Investors will be hoping for more certainty and leadership from government on matters of labour, mining rights, royalties and nationalisation as the new Minister of South African Mineral Resources, Ngoako Ramathlodi begins his term of office.
“Investors want political certainty on how the government views mining assets, nationalisation and state involvement in the sector. The government has been ambiguous on these difficult issues and it hurt its credibility,” says Olivier Barbeau, mining specialist at auditing and advisory firm, Moore Stephens South Africa.
Barbeau says investors want to know where they stand. “The government needs to come out very clearly on its stance on the mining industry, as well as on the labour market.
“The market does not like vagary and ambiguity-it always perceives it negatively. The government needs to set the record straight,” says Barbeau.
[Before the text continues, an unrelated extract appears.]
DFT results

Compound; Symmetry; System; Theory; Remark; Result; expt.
Nb6PbGe; P-6m2; -; LDA; -; density of states N(E) averaged over approximately EF ± 0.2 eV 1.099 states/eV per atom; -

Investors are also expecting Ramathlodi, a former lawyer and Deputy Minister of Correctional Services, to make an effort to allay investor fears on the labour front, particularly with the crippling four-month-long strike in the platinum sector still underway.
Barbeau further states that South Africa trumped by other African countries in attracting much need Foreign Direct Investment to the mining sector, especially by the Democratic Republic of Congo (DRC), Mozambique, Botswana and Zambia.
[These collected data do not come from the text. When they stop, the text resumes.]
First-principles data

ordered Ga0.6Al0.4P0.4As0.6 (space group R3m, #160), (11-20) surface plane, 8.0 Å thick layer by PBE -> mean distance to the nearest neighbour 2.409 Å, distance between the film's outermost nuclei 6.696 Å, shortest distance between two atoms 2.331 Å
MoO2Br2 (space group Cc, #9), 2D form, 2-layer stack by vdW-DF2 -> ionization energy 6.81 eV
ordered Zn0.5Cd0.5S0.25Se0.25Te0.5 (space group Pm, #6) by r²SCAN (remark: doubtful: it includes the strain energy of another functional's geometry) -> energy of formation -0.64 eV/atom
Bi3SbTe6 (space group Pm, #6), 2D form, thickness 1 layer by PBEsol+D3(BJ) (remark: doubtful: it includes the strain energy of another functional's geometry) -> energy of formation -0.02 eV/atom
MoP (space group P-6m2, #187), (11-20) surface plane, 6.5 Å thick layer by rev-vdW-DF2 (remark: doubtful: it includes the strain energy of another functional's geometry) -> surface energy 2.67 J/m2
Ni3Co2 (space group Immm, #71) by PBEsol -> lattice constant a 2.436 Å, lattice constant b 3.474 Å, lattice constant c 12.24 Å, density 9.423 g/cm³, mean distance to the nearest neighbour 2.429 Å, shortest distance between two atoms 2.427 Å; vs experiment: Co0.4Ni0.6 (alloy, Fm-3m): density 9 g/cm³ (film, electrodeposited)
MgCd4ZnSe6 (space group Pm), Sb substituting for Se (site 2 of 6), 1 in 12 by PBEsol+D3(BJ) (remark: doubtful: the moment doesn't fit the electron count, so bands are partly filled on this k-mesh) -> net spin moment of the cell 0.553 μB, largest spin moment on one atom 0.246 μB
W2SSe3 (space group P3m1), neutral Se vacancy (site 2 of 3), 24-atom cell, from the pure elements by LDA (remark: doubtful: it includes the strain energy of another functional's geometry) -> defect formation energy 3.35 eV
ordered Sc0.25In0.25Al0.5N (space group Pm, #6) by GW (G₀W₀@PBEsol) -> calculated band gap 3.26 eV
CrB-type MoB by PBEsol -> lattice constant a 3.132 Å, lattice constant b 8.455 Å, lattice constant c 3.068 Å, density 8.727 g/cm³, mean distance to the nearest neighbour 2.073 Å, shortest distance between two atoms 1.840 Å; vs experiment: a = 3.142, b = 8.496, c = 3.072 Å (on the paper's own axes), density 8.4 g/cm³ (β)
zeta′-SnAu5 (space group R32, #155) by LDA (remark: doubtful) -> density of states within about 0.4 eV of the Fermi level 0.245 states/eV per atom
Ga3InAl2Sb6 (space group Cm, #8), (010) surface plane, 13.1 Å thick layer by LAK -> electron affinity 3.84 eV
orthorhombic PtSi, (001) surface plane, 5.9 Å thick layer by r²SCAN (remark: doubtful: it includes the strain energy of another functional's geometry) -> surface energy 1.58 J/m2
3C-Ag, (111) surface plane, 9.6 Å thick layer by PBE -> density of states within about 0.2 eV of the Fermi level 0.309 states/eV per atom
ordered Hf0.5Ti0.5N (space group P4/mmm, #123) by rev-vdW-DF2 -> energy of formation -2.01 eV/atom
B4 MgO, (10-10) surface plane, 8.6 Å thick layer by HSE06@PBE -> calculated smallest direct gap 4.615 eV; vs experiment: bulk MgO (Fm-3m): band gap 7.8 eV
TaScGe4 (space group F222, #22), (110) surface plane, 8.9 Å thick layer by PBE -> surface energy 1.44 J/m2
Mo2WSi6 (space group C222, #21), (001) surface plane, 19.7 Å thick layer by PBEsol -> work function 4.28 eV
CdPbTe2, neutral Te-on-Cd antisite (Te_Cd) in a sheet, 36-atom supercell, referenced to the pure elements by PBE+D3(BJ) (remark: doubtful: it includes the strain energy of another functional's geometry) -> defect formation energy 1.14 eV
Mg3ZnGe4O12 (space group C2) by rigid-ion Morse (force field) -> bulk modulus 62 GPa
HfZrN2 (space group P-6m2) by PET-OMat-S (machine-learned potential) -> energy of formation -1.77 eV/atom
GaLiS2 (space group P3m1, #156) by PBE (remark: doubtful: it includes the strain energy of another functional's geometry) -> energy of formation -0.91 eV/atom
NaNbCl6 (space group P21/c) by r²SCAN+D3(BJ) -> volume 25.3 Å³/atom; vs experiment: volume 26.04 Å³/atom (diffraction)
Sc2In2AlN5 (space group Imm2) by PBE -> mean electron mass 0.47 m_e
ordered Rb0.5K1.5HgO2 (space group Amm2, #38) by MACE-MPA-0 (machine-learned potential) -> transverse speed of sound in a polycrystal 1.786 km/s, elastic Debye temperature 206.8 K
SnZrSrBaO6 (space group P42/mmc, #131) by HSEsol -> calculated band gap 5.19 eV
RuMnP2 (space group Pmc21, #26), (010) surface plane, 6.1 Å thick layer by PBE -> density of states within about 0.2 eV of the Fermi level 0.817 states/eV per atom, spin polarisation near the Fermi level -11.06 %, largest spin moment on one atom 1.281 μB
IrGe (space group Pnma, #62), (001) surface plane, 6.3 Å thick layer by PBEsol (remark: doubtful: the average over energy may be far from the value at the Fermi level itself, and can even change the other way) -> density of states within about 0.2 eV of the Fermi level 0.444 states/eV per atom
NbScP2Br2 (space group Pm, #6), 2D form, thickness 1 layer by GLLB-SC -> calculated band gap 1.96 eV
WSiO4 (space group I41md, #109) by MACE-MPA-0 (machine-learned potential) -> volume 10.2 Å³/atom
MnSrSbF (space group P4/nmm, #129), Zn substitutional on Mn (Zn_Mn), 1 out of 8 by PBE+U -> net spin moment of the cell 5 μB, largest spin moment on one atom 4.563 μB
NiPd (space group R-3m, #166), (11-20) surface plane, 8.1 Å thick layer by MEAM (force field) -> surface energy 1.64 J/m2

“Whilst political risk is far lower in South Africa than in many of its close neighbours and infrastructure is far better, investors prefer to go to where they know what to expect.”
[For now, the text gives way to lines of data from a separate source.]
First-principles data

When Sr3CoTaO7 (Fmm2) is calculated with r2SCAN+U, the largest spin moment within a sphere is 2.91 μB.
We ran r2SCAN on Sc10As3P3 (P-62m) and found that its largest spin moment within a sphere is 0.23 μB, its mean spin splitting in the top 1 eV of filled states is 0.002 eV, its mean spin splitting in the bottom 1 eV of empty states is 0.003 eV, its largest spin polarisation of a current is 0.0 % and its best other order less best altermagnet is 1.2 meV per magnetic atom.
We ran r2SCAN+U on NaLaCoWO6 (P21) and found that its largest spin moment within a sphere is 2.61 μB and its best other order less best altermagnet is -3.5 meV per magnetic atom.
We ran r2SCAN on Ti6SnSb (Amm2) and found that its largest spin moment within a sphere is 0.77 μB.
When La3P2 (R-3m) is calculated with r2SCAN+rVV10, the largest spin moment within a sphere is 0.25 μB.
We ran r2SCAN+rVV10 on VSbSe4 (C2/m) and found that its largest spin moment within a sphere is 1.53 μB.
We ran r2SCAN+rVV10 on BaAgCmSe3 (Cmcm) and found that its largest spin moment within a sphere is 6.75 μB and its best other order less best altermagnet is -2.0 meV per magnetic atom.
When HfCo6Ga5 (Cmmm) is calculated with r2SCAN, the largest spin moment within a sphere is 0.91 μB.
When cesium ruthenate (Pnma) is calculated with r2SCAN, the largest spin moment within a sphere is 0.79 μB and the best other order less best altermagnet is -1.3 meV per magnetic atom.
We ran r2SCAN+U on Mg14CoFeO16 (Pmmm) and found that its largest spin moment within a sphere is 3.42 μB.
We ran r2SCAN on FeNi9Sb2 (P4/mmm) and found that its largest spin moment within a sphere is 3.25 μB.
When ZnNiO2 (R-3m) is calculated with r2SCAN+U, the largest spin moment within a sphere is 1.69 μB.
When AgPb2PuO6 (R3) is calculated with r2SCAN+U, the largest spin moment within a sphere is 1.40 μB.
We ran r2SCAN+U on AlV2F9 (P-3m1) and found that its largest spin moment within a sphere is 1.53 μB.
We ran r2SCAN on Ra2GdAg5S6 (C2/m) and found that its largest spin moment within a sphere is 6.96 μB.
We ran r2SCAN on Ti2CrPd9 (P4/mmm) and found that its largest spin moment within a sphere is 3.52 μB.
We ran r2SCAN on MgRu2O6 (P4_2/mnm) and found that its largest spin moment within a sphere is 1.26 μB and its best other order less best altermagnet is -92 meV per magnetic atom.
We ran r2SCAN on Ti2NiB2 (Cmmm) and found that its largest spin moment within a sphere is 0.23 μB.
When CaGdAgS3 (C2/m) is calculated with r2SCAN, the largest spin moment within a sphere is 6.96 μB.
When sodium cobalt phosphate (Pnma) is calculated with r2SCAN+U, the largest spin moment within a sphere is 2.59 μB, the mean spin splitting in the top 1 eV of filled states is 0.015 eV, the mean spin splitting in the bottom 1 eV of empty states is 0.004 eV and the best other order less best altermagnet is 0.8 meV per magnetic atom.
When Zr3TaFe4 (P4/mmm) is calculated with r2SCAN, the largest spin moment within a sphere is 1.49 μB.
We ran r2SCAN+U on CsFe2P5O16 (Pc) and found that its largest spin moment within a sphere is 4.05 μB, its mean spin splitting in the top 1 eV of filled states is 0.011 eV, its mean spin splitting in the bottom 1 eV of empty states is 0.00 eV and its best other order less best altermagnet is 1.5 meV per magnetic atom.
When Ba2Fe3HP6O22 (P-1) is calculated with r2SCAN+U, the largest spin moment within a sphere is 4.06 μB.
We ran r2SCAN+rVV10 on KCeMnTe3 (Cmcm) and found that its largest spin moment within a sphere is 4.28 μB and its best other order less best altermagnet is -9.0 meV per magnetic atom.
When CePtIn4 (Cmcm) is calculated with r2SCAN, the largest spin moment within a sphere is 1.06 μB.
We ran r2SCAN+U on Sr2ScWO6 (P2_1/c) and found that its largest spin moment within a sphere is 0.42 μB and its best other order less best altermagnet is -8.9 meV per magnetic atom.
When C10H10Br4MnN2 (C2/c) is calculated with r2SCAN+rVV10, the largest spin moment within a sphere is 4.48 μB.
When Y2MgRu2 (Immm) is calculated with r2SCAN, the largest spin moment within a sphere is 0.42 μB.
We ran r2SCAN on TiVCu4Al2 (P4/mmm) and found that its largest spin moment within a sphere is 2.01 μB.
When Sr2InUS6 (R3) is calculated with r2SCAN+rVV10, the largest spin moment within a sphere is 1.18 μB.
When Y3Co2Sn4 (C2/m) is calculated with r2SCAN, the largest spin moment within a sphere is 1.53 μB.
When V2PdN (Pmmn) is calculated with r2SCAN, the largest spin moment within a sphere is 0.82 μB.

Barbeau says Zambia is surging ahead in attracting investment largely because it offers stability and certainty to investors. According to the World Bank, Zambia has the largest known reserves of copper in Africa, while significant gemstone, gold, zinc, hydrocarbon and other deposits remain unexploited.
Countries like China are relying on the production of copper in Zambia to cater to their ever-increasing electricity demands.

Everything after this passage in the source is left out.